Reply To: Suggestions of how discussions might be framed

  • Whit Blauvelt

    Member
    June 5, 2023 at 6:46 pm

    Charles,

    (Reading and replying here after posting a reply below.) Appreciate the background on your position. I don’t recall where McGilchrist makes mathematical claims; doesn’t he say he has little background in math? As for your claim about his grasp of science, where do you see him as going wrong?

    If he favors Catholics and dismisses Puritans, that’s natural enough for many from Scotland. What does that has to do with his grasp of science? He does argues against religious myths being judged by science’s standards, perhaps making a clearer case there than Stephen Jay Gould did with his “nonoverlapping magisteria.” I hope we can agree Gould was a decent scientist.

    Part of what fascinates me in James’s Pluralistic Universe is the case he makes against the New England Transcendentalists’ stance regarding the Absolute — the radical holism which as you point out goes back to Goethe, and the German philosophers they were all reading. I appreciate James’s taking that on all the more as I’ve been a holist since a teenager myself, in the light of which I’ve found McGilchrist’s extensive quotations of the Germans, who I’ve barely read, often making points I long ago came to on my own. It seems James wants to pull back about half-way from the transcendentalist position, to where there are many finite gods rather than one God Absolute. James says he worships a finite god, and believes that the god of the Bible, for whom he even allows the Absolute may be the “enemy.” A strange claim, to be sure.

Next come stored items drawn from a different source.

monoclinic HfZr₂Ti₂N₅ (hafnium zirconium titanium nitride) [Cm, no. 8], neutral titanium vacancy (V_Ti) (site 1 of 2), relative to the pure elements, supercell of 30 atoms | DFT-PBEsol | defect formation enthalpy ΔH_f 2.97 eV
delafossite silver nickelate [R3̄m, no. 166] | DFT-PBE | density of states N(E) averaged over approximately E_F ± 0.4 eV 0.482 states/eV per atom | electron spin polarization in an energy window around E_F 71.00 % | largest atomic spin magnetic moment 0.736 μB [experimental value: AgNiO2 (2H delafossite, charge-ordered tripled cell, P6322): ordered moment 1.552 μB (for Ni, 4 K, neutron powder diffraction)]
PbGeSi14 [P-42m], neutral Si vacancy (site 3 of 5), 32-atom cell | DFT-PBEsol | avg. 1NN radial relaxation around the defect (+ outward, − inward) -0.329 Å | greatest distance moved by any host atom 0.562 Å
trigonal Pb₃S₂Se(112̄0) slab [P3̄m1, no. 164], 4.3-Å-thick slab | DFT-PBEsol | calculated direct gap E_g,dir 1.825 eV
monoclinic ordered W₀.₅Mo₀.₅Te₂ [Cm, no. 8] | PET-OMat-S+D3(BJ) (machine-learned potential) (remark: without LO-TO splitting) | highest Γ-point phonon frequency 277 cm⁻¹
orthorhombic ordered PdGe₀.₅Si₀.₅ [Pmc2₁, no. 26] | DFT-PBE | unit cell dimension a 3.496 Å | lattice constant b 6.281 Å | length of lattice vector c 5.765 Å | density ρ 8.226 g/cm^3 | mean distance to the closest neighbouring atom 2.484 Å | smallest interatomic separation 2.447 Å
hcp Pb [P63/mmc], (10-10) surface, 17.9 Å film | rev-vdW-DF2 | electron work function 3.95 eV [experimental value: Pb (fcc, Fm-3m): work function 4.25 eV (photoelectric emission)]
trigonal ordered Ge₂.₅Si₀.₅C(112̄0) slab [P3m1, no. 156], 3.6-Å-thick slab | DFT-PBE | calculated direct gap E_g,dir 0.457 eV
trigonal C₂SiTi [P3m1, no. 156], neutral carbon vacancy (V_C) (next to 1 Si and 3 Ti), 36 atoms/cell | DFT-PBE (remark: doubtful) | net μ_spin per cell 0.376 μB | largest atomic spin magnetic moment 0.096 μB
rhombohedral GeSb₂Se₄ [R3m, no. 160] | r2SCAN+rVV10 | calculated energy gap 0.36 eV
ZrSiN2O [Cm] | DFT (LDA) | density ρ 3.886 g/cm^3 | mean distance to the closest neighbouring atom 1.769 Å | unit cell dimension a 5.454 Å | lattice constant b 9.780 Å | length of lattice vector c 5.307 Å | interaxial angle β in the conventional cell 99.53 °
tetragonal ordered Ge₀.₅Si₂.₅N₄ [I4̄, no. 82], oxygen substitutional on nitrogen (O_N) (next to 1 Ge and 2 Si), 1 in every 16 substituted | DFT (LDA) | net μ_spin per cell 1 μB | largest atomic spin magnetic moment 0.626 μB
zinc-blende CdS [F-43m], (110) surface, 4.2 Å film | vdW-DF-cx (remark: doubtful: it includes the strain energy of another functional's geometry) | specific surface energy 0.44 J/m2
rhombohedral TiVO₃ (titanium vanadium oxide) [R3̄, no. 148] | DFT-PBE | unit cell dimension a 5.057 Å | length of lattice vector c 14.07 Å
tetragonal CuSnO₂ (copper tin oxide) [P4mm, no. 99], two-dimensional structure, layer count 1 | SevenNet-l3i5 (machine-learned potential) (remark: doubtful: it includes the strain energy of another functional's geometry) | E_f -0.83 eV per atom
orthorhombic TaRuO₄ (tantalum ruthenium oxide) [Cmmm, no. 65], (100) face, 9.6-Å-thick slab | DFT (LDA) | mean distance to the closest neighbouring atom 1.932 Å | film thickness t from the outermost nuclear positions 8.790 Å | smallest interatomic separation 1.829 Å
monoclinic AlIn₂Ga₃N₆ (aluminum indium gallium nitride) [Cm, no. 8] | GFN1-xTB (tight binding) | G_Hill 40.81 GPa | Young's modulus (Voigt–Reuss–Hill average) 106.4 GPa | highest Γ-point phonon frequency of the simulation cell 496.2 cm⁻¹ | mixing enthalpy with respect to P31m AlIn₅N₆ and P31m AlGa₅N₆ -42.50 meV atom⁻¹ | Poisson's ratio (Voigt–Reuss–Hill average) 0.303 | empirical Vickers hardness estimate 6.163 GPa
rhombohedral indium monoselenide [R3m, no. 160], two-dimensional structure, number of layers: 3 | HSE06@PBE | electron affinity χ 4.44 eV [experimental value: InSe (layered, R3m): electron affinity 4.45 eV (few layers)]
monoclinic ordered Sb₂Se₁.₅Te₁.₅ [C2/m, no. 12] | r2SCAN+D4 (remark: doubtful: it includes the strain energy of another functional's geometry) | E_f -0.18 eV per atom
t-tellurium, iodine at a substitutional site (I_Te), 1 in every 27 substituted | PBE+D3(BJ) | unit cell dimension a 4.284 Å | length of lattice vector c 6.030 Å | average distance from the dopant site to its 2 nearest neighbors 3.247 Å | atomic volume change ΔΩ/Ω_0 0.840 %
hexagonal MoNiP (molybdenum nickel phosphide) [P6̄2m, no. 189], platinum substitutional on nickel (Pt_Ni), 1 in every 9 substituted | PET-OMat-S (machine-learned potential) | substitution energy E_sub 0.78 eV
tetragonal intermetallic CuNiAl(100) slab [I4mm, no. 107], 5.9-Å-thick slab | DFT-PBE | specific surface energy 1.82 J/m2
trigonal SSeSn [P3m1, no. 156] | DFT-HSE06 | calculated maximum gap around the Fermi energy 1.071 eV | calculated gap between the highest occupied and lowest unoccupied levels 1.071 eV [experimental value: SSeSn (alloy, P-3m1): band gap 1.59 eV (nanostructure, diffuse reflectance)]
tetragonal intermetallic VCoCuAl(110) slab [P4mm, no. 99], 3.9-Å-thick slab | DFT-PBE | specific surface energy 1.80 J/m2
monoclinic S₅Se₃Sn₂Zr₂ [Cm, no. 8], neutral selenium-on-tin antisite (Se_Sn) (next to 4 S and 2 Se), 24 atoms/cell | DFT-r2SCAN | avg. 1NN radial relaxation around the defect (+ outward, − inward) -0.054 Å | greatest distance moved by any host atom 0.138 Å
Heusler Co₂GaMn, neutral manganese-on-cobalt antisite (Mn_Co), relative to the pure elements, supercell of 32 atoms | PET-OMat-S (machine-learned potential) | defect formation enthalpy ΔH_f 0.47 eV
Ta2NbC3 [I4/mmm], (110) surface, 9.0 Å film | DFT-PBE | calculated energy gap 0.00 eV
In6P5As [P1], Se substituting for P (site 4 of 5), 1 in 10 | MS2 | calculated maximum gap around the Fermi energy 0.447 eV | calculated gap between the highest occupied and lowest unoccupied levels 0.000 eV
rhombohedral bismuth antimonide(112̄0) slab [R3m, no. 160], 13.3-Å-thick slab | DFT-PBEsol | IP 4.45 eV
orthorhombic BST50 [Amm2, no. 38], nitrogen substitutional on oxygen (N_O) (site 1 of 4), 1 in every 18 substituted | SevenNet-l3i5 (machine-learned potential) | substitution energy E_sub 4.95 eV
iron ditelluride, thin film exposing the (010) face, ~9 Å thick | DFT (LDA) | net magnetization 0.31 Bohr magnetons per atom
monoclinic silver(II) oxide(001) slab [P2₁/c, no. 14], 5.4-Å-thick slab | DFT-PBE | electron work function 6.07 eV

    If it be at all true, it could explain how the larger portion of American protestant evangelicals are so comfortable with the obvious evil in their Trumpianism — that they are following a real, finite god, who is largely evil. As you pointed out earlier, this was also a claim of the Gnostic Christians. The Catholics on our Supreme Court may too be enthralled to that demon, as evidenced by the crookedness of their logic and disdain for personal ethics. Would we best go back to the Athenians’ many gods, none purely good nor evil?

    For myself though, I agree with the German philosophers’ claim of a fundamental free creativity to the universe, in which we participate. James, too, is clear this is better than traditional dualism. Our myths may be better when polytheistic — which for those Catholics invested in saints, is much the case. Meanwhile James’ points about the shortcomings in logical consistency the transcendentalists’ absolutist holistic views are, as roughed out in the Pluralistic lectures, beyond the level of the current debates in the journals of consciousness and philosophy I read, highly worthy of renewed attention.

    Still, if theology be one area, and science another, where do you see McGilchrist’s science going astray?